Google BigQuery Public Datasets delivers several datasets that may be accessed and integrated within your application or system. It is really easy to make use of them once all your Big Data platform is stored on Google Cloud. If not, one need to create pipeline to transfer the data. In this post we show how to make it work with Apache Nifi.
We will use Open Air Quality dataset that collects real-time air quality data from around the world (5490 locations in 47 countries). Dataset includes only current measurement, so will fetch the whole table within each run.

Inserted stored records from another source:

First-principles data

compound & symmetry & theory & result \\
\hline
AcFePoO6 & P-31c & r²SCAN+U shifted to the HSE06 gap & computed energy difference ΔE (absorption onset minus band gap) 0.33 eV; direct absorption edge (α = 10 μm⁻¹) 3.88 eV; direct contribution to the absorption coefficient at 589 nm 0.00 per μm; theoretical maximum power conversion efficiency of a 0.5 μm thick solar cell from direct absorption 4.9 % \\
Sr₅Pd₂Ag & I4/mcm & r2SCAN & real part ε1 of the complex permittivity for 633 nm light -6.0; dielectric loss factor ε″ at 633 nm wavelength 11 \\
CaYAg₂ & P4/mmm & r2SCAN & mean atoms-in-molecules (AIM) charge on Ca 1.34 e; mean atoms-in-molecules (AIM) charge on Y 1.60 e; mean atoms-in-molecules (AIM) charge on Ag -1.47 e \\
C₆H₁₀Cl₄CuN₈ & P2₁/c & r²SCAN+rVV10 & electron effective mass along c 5.0 m0; b-axis electron effective mass 6.9 m0 \\
Cr₂P₃TeO₁₂ & Cc & r²SCAN+U & average volume per atom 13 A^3/atom \\
C₈H₁₆N₄S₂ & C2/c & r²SCAN+rVV10 & 2p orbital population per C atom (occupied states) 2.8; barycentre of the filled part of the C 2p band referenced to the valence band edge Ev -5.80 eV; 1s orbital population per H atom (occupied states) 0.7; barycentre of the filled part of the H 1s band referenced to the valence band edge Ev -6.38 eV; 2p orbital population per N atom (occupied states) 3.7; barycentre of the filled part of the N 2p band referenced to the valence band edge Ev -5.74 eV \\
Li2CaCrO4 & I-42m & r²SCAN+U & splitting between the top valence band and the next same-spin band 0.08 eV \\
BaMg4AgZn2 & R-3m & r2SCAN & 5p orbital population per Ba atom (occupied states) 6.0; occupied Ba 5p band center relative to the Fermi level -14.11 eV; 4d orbital population per Ag atom (occupied states) 9.9; occupied Ag 4d band center relative to the Fermi level -5.53 eV; 3d orbital population per Zn atom (occupied states) 10; occupied Zn 3d band center relative to the Fermi level -7.31 eV \\
SnBiP2 & R-3m & r2SCAN & total DOS at the Fermi energy calculated with SOC 0.52 per eV per atom \\
Rb3CdZn2F9 & P-3m1 & r2SCAN & electron effective mass for density of states calculations 0.45 m0; effective density of states for electrons at T = 300 K 7.7e+18 per cm³; E_CB2 − E_CB1 2.94 eV; effective mass of holes 1.3 m0; hole DOS mass mdh 8.0 m0; Nv at 300 K 5.6e+20 per cm³ \\
V₂WRu₉ & R3m & r2SCAN & interband imaginary permittivity ε″ at 3 eV 33; interband imaginary permittivity ε″ at 5 eV 10 \\
AgTaMoO₆ & P3̄1c & r2SCAN & shear modulus 28.2 GPa; modulus of elasticity in tension 76.1 GPa; Poisson's ratio 0.35; mass per unit volume 6.83 g/cc; modulus of hydrostatic compression 63.2 GPa; universal anisotropy index A^U 2.8 \\
LaCe₂I₆ & P1̄ & r²SCAN+rVV10 & energy above hull (E_hull) 37 meV per atom; cohesive energy of the solid 3.95 eV atom⁻¹; mass per unit volume 5.37 g/cc; formation energy with SOC -1.532 eV atom⁻¹ \\
BiGaV₂S₆ & P2₁/m & r²SCAN+rVV10 & energy above hull (E_hull) 38 meV per atom; cohesive energy of the solid 4.31 eV atom⁻¹; mass per unit volume 4.65 g/cc; formation energy with SOC -0.890 eV atom⁻¹ \\
Sr2AlRuO6 & Fm-3m & r²SCAN shifted to the HSE06 gap & direct contribution to the absorption coefficient at 589 nm 0.017 per μm; theoretical maximum power conversion efficiency of a 0.5 μm thick solar cell from direct absorption 8.9 % \\
Ca₃Ge₂N₂ & P2₁/m & r2SCAN & dip position in the reflection spectrum 430 nm; reflectance at the dip minimum 29 % \\
TlLaOSe & C2/m & r²SCAN+rVV10 & energy above hull (E_hull) 29 meV per atom; cohesive energy of the solid 5.31 eV atom⁻¹; mass per unit volume 7.61 g/cc; formation energy with SOC -2.247 eV atom⁻¹ \\
Na3AsBr6 & P21/c & HSE06 & computed bandgap energy 3.7 eV \\
Sr₅Si₂P₆ & Pbam & r²SCAN+rVV10 & computed bandgap energy 0.5 eV \\
Sc₅Al₃C₄ & P4/mbm & r2SCAN & average volume per atom 15 A^3/atom \\
Li₂CdSn & Fm3̄m & r2SCAN & CIELAB lightness 90; a* coordinate in CIELAB color space -1; CIELAB b* 0.00; chroma C* 1 \\
CsGd(CO₃)₂ & P1̄ & r2SCAN & incompressibility 50 GPa \\
ThMgIr₄ & F4̄3m & r2SCAN & Th 6d PDOS at EF (states/eV/Th atom) 0.41; Th 5f PDOS at EF (states/eV/Th atom) 0.13; Ir 5d PDOS at EF (states/eV/Ir atom) 0.70 \\
Sc3Au2Zn & P4/mmm & r2SCAN & C11 140 GPa; C12 85.2 GPa; C13 83.2 GPa; C33 136 GPa; C44 59.1 GPa; C66 63.5 GPa \\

Apache Nifi does not have out-of-the box BigQuery processors. This is something we have created create on our own and we called it GetBigQueryProcessor:
The processor allows to fetch the whole BigQuery table into Apache Nifi. Its configuration is extremely simple as it includes only 4 properties:
- JSON OAuth token to your project
- Project where source dataset is located
- Dataset within a project
- Table name within dataset
The interesting thing is that the processor automatically fetches table schema in a separate request to BigQuery. Processor returns FlowFile containing data which is JSON with all the table field names based on the table definition.
OpenAQ is one of many interesting public datasets available in BigQuery. The processor, we have created and described, works on any BigQuery table. No matter what your usecase is, Apache Nifi + GetBigQueryProcessor allow you to rapidly integrate all your data together without writing any single line of code.